═════ Document text ═════

The Current Wisdom is a series of monthly articles in which Patrick J. Michaels, director of the Center for the Study of Science, reviews interesting items on global warming in the scientific literature that may not have received the media attention that they deserved, or have been misinterpreted in the popular press.
Did human-caused climate change lead to war in Syria?
Reading further into the articles where the case is laid out, a few caveats appear, but the chain of events seems strong.
The mechanism? An extreme drought in the Fertile Crescent region—one that a new study finds was made worse by human greenhouse gas emissions—added a spark to the tinderbox of tensions that had been amassing in Syria for a number of years under the Assad regime (including poor water management policies).
It is not until you dig pretty deep into the technical scientific literature, that you find out that the anthropogenic climate change impact on drought conditions in the Fertile Crescent is extremely minimal and tenuous—so much so that it is debatable as to whether it is detectable at all.
This is not to say that a strong and prolonged drought didn’t play some role in the Syria’s pre-war unrest—perhaps it did, perhaps it didn’t (a debate we leave up to folks much more qualified than we are on the topic)—but that the human-influenced climate change impact on the drought conditions was almost certainly too small to have mattered.

═════

According to the article on climate change and the war in Syria, in which region did the extreme drought take place?

═════ Dataset entries ═════

# Simulated properties of TiBe2Se3O10, polymorph S6

The nominal charges in TiBe2Se3O10 are Ti +4, Be +2, Se +4 and O -2. A structure search gave the polymorphs and their orderings their names. “The learned potential” is the interatomic potential of that search. Our DFT code, like VASP, is a plane-wave DFT code. These logs supplement a report on the compound, whose other calculations supply the inputs that aren't derived here.

S6, an ordered state, as relaxed in r²SCAN+rVV10 with no U, in fractional coordinates:
P1; a 4.868, b 6.947, c 7.341, α 65.1, β 71.2, γ 77.7
Ti 0.617 0.814 0.933
Be 0.792 0.319 0.306
Be 0.199 0.692 0.686
Se 0.417 0.395 0.043
Se 0.739 0.848 0.354
Se 0.292 0.262 0.649
O 0.358 0.061 0.876
O 0.126 0.447 0.753
O 0.361 0.659 0.868
O 0.626 0.503 0.127
O 0.633 0.342 0.527
O 0.383 0.807 0.453
O 0.899 0.839 0.718
O 0.713 0.114 0.289
O 0.121 0.372 0.242
O 0.785 0.858 0.108
Ti has 5 O at 1.70–2.08 Å, not counting any longer bonds; Be has 4 O at 1.59–1.69 Å; Se has 3 O at 1.67–1.77 Å.
By those neighbours, no two Ti share an anion; no two Be share an anion; no two Se share an anion. All the bonds between cations and anions together form a three-dimensional network.

A calculation below may use another cell or other axes, or relax the structure again.

## Charges and bonding of TiBe2Se3O10 in polymorph S6

It is one ordered structure, in space group P1.

Bader's analysis divides space at the surfaces across which the electron density has no gradient, so that each nucleus has a basin. The basins were found in the density of all electrons, rebuilt from the projector-augmented waves, with the weights of Yu and Trinkle in critic2. The smooth valence density was then added up in them, since a grid can't resolve the cusps at the nuclei.

The cell has 16 atoms, and these vectors in Å, which fix the axes x, y and z and all fractional coordinates: a₁ = (4.8677, 0.0150, -0.0145); a₂ = (1.4561, 6.7924, -0.0044); a₃ = (2.3739, 2.6525, 6.4202). The density is that of r²SCAN+rVV10 in VASP at 600 eV, on a 5×4×4 mesh of k-points, and is tabulated on a grid of 72×100×108 points.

═════

◆ Result below
The Fertile Crescent region.